As I read your answer, you use the term "visible Universe" for the region bound by the _event horizon_, which is the horizon outside which light emitted today will never reach us. It is true that it is always shrinking in _comoving_ coordinates, but in physical coordinates it actually doesn't. It asymptotically increases toward a finite size (~17 Gly).

How does this differ from Pela's answer?

• The Universe is infinite and always has been. Yes, it is expanding, but what does that mean when it exists everywhere? Yes, it can appear to have exploded from a point, but that "point" is a universe that is infinite in size and has no edge. There is no way to look at it or describe it from "outside".

The diagrams you often see of the history of the Big Bang show a poor concept of expansion and are just misleading. They imply an outside view is possible.

See the excellent answer to a similar question here: https://physics.stackexchange.com/questions/136860/did-the-big-bang-happen-at-a-point

This answer has a number of highly contentious statements (eg the universe "always has been" and it "exploded"). At the very least you need to back them up with references.

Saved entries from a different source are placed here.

Relaxed structures: Mg3CdZn2O6

In Mg3CdZn2O6, one Mg atom in 12 (site 2 of 2) was replaced by Cu, Y or La. All runs used one cell of 48 atoms, in which the atoms and the lattice relaxed.

Mg3CdZn2O6 (P-4m2), relaxed in r2SCAN:
{"group": "P-4m2", "cell": {"a": 3.275, "c": 13.971}, "sites": [["Cd", "1c", 0.5, 0.5, 0.5], ["Mg", "1a", 0, 0, 0], ["Mg", "2f", 0.5, 0.5, 0.1598], ["O", "2g", 0, 0.5, 0.0799], ["O", "2g", 0, 0.5, 0.3968], ["O", "2g", 0, 0.5, 0.7622], ["Zn", "2e", 0, 0, 0.3176]]}

Mg3CdZn2O6 (P-4m2), relaxed in PBEsol:
{"group": "P-4m2", "cell": {"a": 3.28, "c": 13.937}, "sites": [["Cd", "1c", 0.5, 0.5, 0.5], ["Mg", "1a", 0, 0, 0], ["Mg", "2f", 0.5, 0.5, 0.1607], ["O", "2g", 0, 0.5, 0.0803], ["O", "2g", 0, 0.5, 0.3974], ["O", "2g", 0, 0.5, 0.7609], ["Zn", "2e", 0, 0, 0.3185]]}

Mg3CdZn2O6 (P-4m2), relaxed in r2SCAN+rVV10:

I you can show that time existed before the Big Bang, then I will retract "always has been".

No, that's not how science works. It's up to you to explain how your hypothesis resolves all possible scenarios (eg a cyclic universe).

Are you two perhaps actually agreeing? It seems @Chappo objects to the "always has been" statement because this sounds like the Universe has existed forever. But maybe C.T. Springer just means "has been infinite since time started at BB" (which nevertheless is a somewhat bold statement, since this is not really known, although it's true if the rest of the Universe is like the obsevable Universe).

"No, that's not how science works." Every measurement, experiment, and observation indicates an infinite universe and the existence of time. The current theory of course has to fit these conditions. A singularity at a Big Bang is an inference. Your objection to "always has been" places the burden on you to show why you claim something outside the evidence is true.